Copy out again, unchanged, the listing below from the line that has "Computed values" through the line that has "wurtzite GaN co-doped with Sr".

## Extracted entries
%%
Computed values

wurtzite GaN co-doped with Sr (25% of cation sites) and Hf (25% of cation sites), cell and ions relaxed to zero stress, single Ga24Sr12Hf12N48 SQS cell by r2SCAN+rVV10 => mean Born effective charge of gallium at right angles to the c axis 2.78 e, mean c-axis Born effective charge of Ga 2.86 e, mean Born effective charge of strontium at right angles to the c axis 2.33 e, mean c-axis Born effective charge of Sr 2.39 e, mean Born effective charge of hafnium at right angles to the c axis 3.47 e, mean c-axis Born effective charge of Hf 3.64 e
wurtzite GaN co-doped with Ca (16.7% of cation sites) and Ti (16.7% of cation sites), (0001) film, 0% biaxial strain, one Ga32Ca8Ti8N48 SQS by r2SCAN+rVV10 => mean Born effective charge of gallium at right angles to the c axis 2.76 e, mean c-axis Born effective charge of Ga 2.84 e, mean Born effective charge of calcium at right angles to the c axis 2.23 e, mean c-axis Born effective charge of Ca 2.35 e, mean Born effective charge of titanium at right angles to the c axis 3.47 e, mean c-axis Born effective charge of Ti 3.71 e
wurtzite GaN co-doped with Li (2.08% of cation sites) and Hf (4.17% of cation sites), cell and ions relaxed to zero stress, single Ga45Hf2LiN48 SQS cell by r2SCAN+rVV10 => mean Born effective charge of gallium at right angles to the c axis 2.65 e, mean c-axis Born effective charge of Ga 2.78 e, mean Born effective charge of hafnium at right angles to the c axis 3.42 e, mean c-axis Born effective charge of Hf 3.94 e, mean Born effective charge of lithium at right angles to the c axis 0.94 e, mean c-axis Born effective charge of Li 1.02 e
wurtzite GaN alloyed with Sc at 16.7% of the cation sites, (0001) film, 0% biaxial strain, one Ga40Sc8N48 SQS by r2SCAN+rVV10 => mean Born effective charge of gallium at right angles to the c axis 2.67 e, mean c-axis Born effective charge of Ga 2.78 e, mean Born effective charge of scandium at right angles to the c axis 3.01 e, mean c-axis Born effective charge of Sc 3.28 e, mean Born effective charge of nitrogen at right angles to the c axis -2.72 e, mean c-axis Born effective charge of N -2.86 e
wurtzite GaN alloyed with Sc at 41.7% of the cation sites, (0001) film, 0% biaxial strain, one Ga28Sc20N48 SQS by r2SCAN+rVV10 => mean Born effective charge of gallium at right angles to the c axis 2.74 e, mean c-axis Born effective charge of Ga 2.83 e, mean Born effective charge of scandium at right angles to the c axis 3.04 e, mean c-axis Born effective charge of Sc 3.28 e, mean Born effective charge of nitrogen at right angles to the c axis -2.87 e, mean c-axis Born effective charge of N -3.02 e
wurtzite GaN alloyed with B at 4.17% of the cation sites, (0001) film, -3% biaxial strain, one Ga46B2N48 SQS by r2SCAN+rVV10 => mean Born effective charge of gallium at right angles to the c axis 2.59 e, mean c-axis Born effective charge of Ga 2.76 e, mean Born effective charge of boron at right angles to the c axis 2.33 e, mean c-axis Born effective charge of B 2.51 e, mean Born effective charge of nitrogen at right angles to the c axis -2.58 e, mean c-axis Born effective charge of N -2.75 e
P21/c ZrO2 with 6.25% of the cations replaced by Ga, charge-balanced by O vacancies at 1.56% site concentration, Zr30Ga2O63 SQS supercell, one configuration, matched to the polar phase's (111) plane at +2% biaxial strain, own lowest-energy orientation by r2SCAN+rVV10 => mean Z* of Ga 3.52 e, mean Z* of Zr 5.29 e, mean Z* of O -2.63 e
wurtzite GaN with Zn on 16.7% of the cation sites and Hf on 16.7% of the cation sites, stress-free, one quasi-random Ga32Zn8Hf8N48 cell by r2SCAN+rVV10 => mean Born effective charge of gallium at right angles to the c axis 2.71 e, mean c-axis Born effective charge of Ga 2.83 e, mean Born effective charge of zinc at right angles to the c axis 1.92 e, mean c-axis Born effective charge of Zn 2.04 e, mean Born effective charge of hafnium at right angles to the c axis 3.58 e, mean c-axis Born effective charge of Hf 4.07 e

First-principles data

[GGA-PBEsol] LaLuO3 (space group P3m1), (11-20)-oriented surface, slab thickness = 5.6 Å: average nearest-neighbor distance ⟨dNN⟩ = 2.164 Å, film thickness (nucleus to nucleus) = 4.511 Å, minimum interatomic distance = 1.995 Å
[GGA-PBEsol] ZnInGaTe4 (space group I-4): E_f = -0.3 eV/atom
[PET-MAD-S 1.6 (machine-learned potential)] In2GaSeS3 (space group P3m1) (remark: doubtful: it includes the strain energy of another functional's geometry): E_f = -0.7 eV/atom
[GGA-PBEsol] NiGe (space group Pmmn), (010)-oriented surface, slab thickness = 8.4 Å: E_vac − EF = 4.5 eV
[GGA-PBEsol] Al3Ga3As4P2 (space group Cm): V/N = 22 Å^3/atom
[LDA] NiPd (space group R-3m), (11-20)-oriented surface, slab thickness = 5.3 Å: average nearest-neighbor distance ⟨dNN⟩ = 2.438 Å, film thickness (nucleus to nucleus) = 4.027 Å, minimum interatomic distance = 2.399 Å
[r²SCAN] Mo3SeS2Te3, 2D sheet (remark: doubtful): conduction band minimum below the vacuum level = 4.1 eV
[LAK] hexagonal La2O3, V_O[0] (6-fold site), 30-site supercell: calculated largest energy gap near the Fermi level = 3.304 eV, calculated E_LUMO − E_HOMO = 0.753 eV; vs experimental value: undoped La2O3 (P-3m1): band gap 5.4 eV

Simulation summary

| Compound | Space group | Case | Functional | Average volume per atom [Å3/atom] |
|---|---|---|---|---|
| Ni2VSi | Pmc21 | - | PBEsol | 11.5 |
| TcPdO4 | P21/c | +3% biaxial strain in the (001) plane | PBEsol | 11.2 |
%%
%%
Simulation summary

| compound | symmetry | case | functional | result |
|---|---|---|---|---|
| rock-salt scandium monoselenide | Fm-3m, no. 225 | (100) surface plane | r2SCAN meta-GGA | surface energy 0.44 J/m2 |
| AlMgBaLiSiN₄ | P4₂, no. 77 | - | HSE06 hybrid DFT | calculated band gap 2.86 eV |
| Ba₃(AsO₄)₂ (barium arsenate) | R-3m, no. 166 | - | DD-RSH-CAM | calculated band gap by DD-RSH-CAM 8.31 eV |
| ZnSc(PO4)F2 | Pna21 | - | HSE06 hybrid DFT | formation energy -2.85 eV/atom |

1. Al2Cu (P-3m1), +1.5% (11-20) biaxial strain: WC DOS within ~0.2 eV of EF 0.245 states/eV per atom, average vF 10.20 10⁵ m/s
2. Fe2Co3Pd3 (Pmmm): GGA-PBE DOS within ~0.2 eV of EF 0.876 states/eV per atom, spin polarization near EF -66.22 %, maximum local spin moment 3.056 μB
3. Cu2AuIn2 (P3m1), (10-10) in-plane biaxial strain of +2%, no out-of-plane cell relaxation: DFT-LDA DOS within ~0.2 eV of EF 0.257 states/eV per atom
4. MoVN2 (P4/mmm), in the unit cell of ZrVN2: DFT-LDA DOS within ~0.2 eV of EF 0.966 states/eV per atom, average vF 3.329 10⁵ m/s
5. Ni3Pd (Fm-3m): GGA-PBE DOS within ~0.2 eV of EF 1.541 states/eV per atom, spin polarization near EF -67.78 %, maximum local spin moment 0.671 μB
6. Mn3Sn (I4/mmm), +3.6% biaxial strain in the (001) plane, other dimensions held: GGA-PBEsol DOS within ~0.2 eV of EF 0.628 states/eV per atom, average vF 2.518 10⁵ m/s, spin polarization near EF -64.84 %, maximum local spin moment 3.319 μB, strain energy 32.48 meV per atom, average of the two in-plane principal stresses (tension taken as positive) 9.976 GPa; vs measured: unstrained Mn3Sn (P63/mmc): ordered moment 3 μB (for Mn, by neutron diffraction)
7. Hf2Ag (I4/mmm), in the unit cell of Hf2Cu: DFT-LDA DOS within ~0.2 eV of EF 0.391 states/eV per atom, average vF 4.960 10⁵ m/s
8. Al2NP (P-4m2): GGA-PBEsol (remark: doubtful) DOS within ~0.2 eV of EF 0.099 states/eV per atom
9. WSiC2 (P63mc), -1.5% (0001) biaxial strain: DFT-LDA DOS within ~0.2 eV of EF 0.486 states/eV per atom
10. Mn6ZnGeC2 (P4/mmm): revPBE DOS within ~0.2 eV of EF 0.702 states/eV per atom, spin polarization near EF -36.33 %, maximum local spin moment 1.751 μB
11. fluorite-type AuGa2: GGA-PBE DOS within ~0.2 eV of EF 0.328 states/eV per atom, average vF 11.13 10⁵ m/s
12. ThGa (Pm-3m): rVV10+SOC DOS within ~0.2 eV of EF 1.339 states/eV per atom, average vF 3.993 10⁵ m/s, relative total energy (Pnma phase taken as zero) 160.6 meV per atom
%%
%%
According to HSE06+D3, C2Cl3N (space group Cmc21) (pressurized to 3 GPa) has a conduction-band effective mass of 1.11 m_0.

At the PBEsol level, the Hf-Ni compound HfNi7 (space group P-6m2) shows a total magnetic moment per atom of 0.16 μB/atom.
%%
## Result for this task
Computed values

wurtzite GaN co-doped with Sr (25% of cation sites) and Hf (25% of cation sites), cell and ions relaxed to zero stress, single Ga24Sr12Hf12N48 SQS cell by r2SCAN+rVV10 => mean Born effective charge of gallium at right angles to the c axis 2.78 e, mean c-axis Born effective charge of Ga 2.86 e, mean Born effective charge of strontium at right angles to the c axis 2.33 e, mean c-axis Born effective charge of Sr 2.39 e, mean Born effective charge of hafnium at right angles to the c axis 3.47 e, mean c-axis Born effective charge of Hf 3.64 e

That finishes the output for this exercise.